> [WHAT TO PRODUCE]: According to the abstract on CO2 electroreduction below, over what range can the H2/CO ratios be adjusted?

> [EXTRACT PROVIDED]:
= = = = =
Electroreduction of CO2 to syngas with controllable H2/CO ratios in a wide potential range over Ni–N co-doped ultrathin carbon nanosheets

Kaining Gan , Hongqiang Li *, Ran Li , Jiabao Niu , Jun He , Dedong Jia and Xiaojun He *
School of Chemistry and Chemical Engineering, Anhui Key Laboratory of Coal Clean Conversion and High Valued Utilization, Key Laboratory of Metallurgical Emission Reduction & Resources Recycling, Ministry of Education, Anhui University of Technology, Maanshan 243002, P. R. China. E-mail: hqli2020@ahut.edu.cn; xjhe@ahut.edu.cn

Received 15th January 2023 , Accepted 9th March 2023

First published on 10th March 2023


Abstract

The conversion of CO2 to syngas (H2 and CO) via electrochemical reduction has been considered a promising strategy to mitigate the greenhouse effect. However, it is a great challenge to control H2/CO ratios over a wide voltage window. Herein, a new method of fabricating Ni–N co-doped carbon nanosheets by molten salt-assisted pyrolysis, impregnation and re-carbonization is proposed. Benefiting from their ultrathin structure and tunable Ni–Nx active site content, the H2/CO ratios can be adjusted from 1/2 to 2/1 within a wide applied voltage range (−0.7 to −1.3 V vs. RHE). After electrochemical stability testing for 10 h, the current density and H2/CO ratios remained almost constant, revealing robust long-term stability. This work may benefit the construction of efficient and low-budget electrocatalysts for the production of tunable syngas.
= = = = =
> [INFORMATION]:
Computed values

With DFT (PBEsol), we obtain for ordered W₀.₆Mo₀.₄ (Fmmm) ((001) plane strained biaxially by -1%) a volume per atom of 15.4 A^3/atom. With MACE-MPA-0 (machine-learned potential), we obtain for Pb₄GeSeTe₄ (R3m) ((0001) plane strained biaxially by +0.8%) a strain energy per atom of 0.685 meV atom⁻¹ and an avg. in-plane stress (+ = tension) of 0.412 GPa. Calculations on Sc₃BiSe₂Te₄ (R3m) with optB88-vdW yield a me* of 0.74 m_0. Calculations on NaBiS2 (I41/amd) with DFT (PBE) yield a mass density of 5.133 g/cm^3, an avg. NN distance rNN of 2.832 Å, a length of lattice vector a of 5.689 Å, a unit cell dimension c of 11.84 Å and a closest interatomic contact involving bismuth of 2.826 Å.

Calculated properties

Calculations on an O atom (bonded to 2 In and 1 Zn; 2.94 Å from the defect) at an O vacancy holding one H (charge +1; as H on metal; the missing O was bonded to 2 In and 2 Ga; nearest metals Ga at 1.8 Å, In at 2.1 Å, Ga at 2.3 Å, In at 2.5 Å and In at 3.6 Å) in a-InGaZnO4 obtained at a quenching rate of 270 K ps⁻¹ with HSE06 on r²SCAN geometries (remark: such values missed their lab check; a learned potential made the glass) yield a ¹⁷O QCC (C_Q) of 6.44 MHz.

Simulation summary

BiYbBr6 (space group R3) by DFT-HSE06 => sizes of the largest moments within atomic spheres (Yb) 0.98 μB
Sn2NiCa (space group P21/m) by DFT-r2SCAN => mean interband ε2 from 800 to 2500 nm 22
= = = = =
> [RESPONSE AREA]: From 1/2 to 2/1.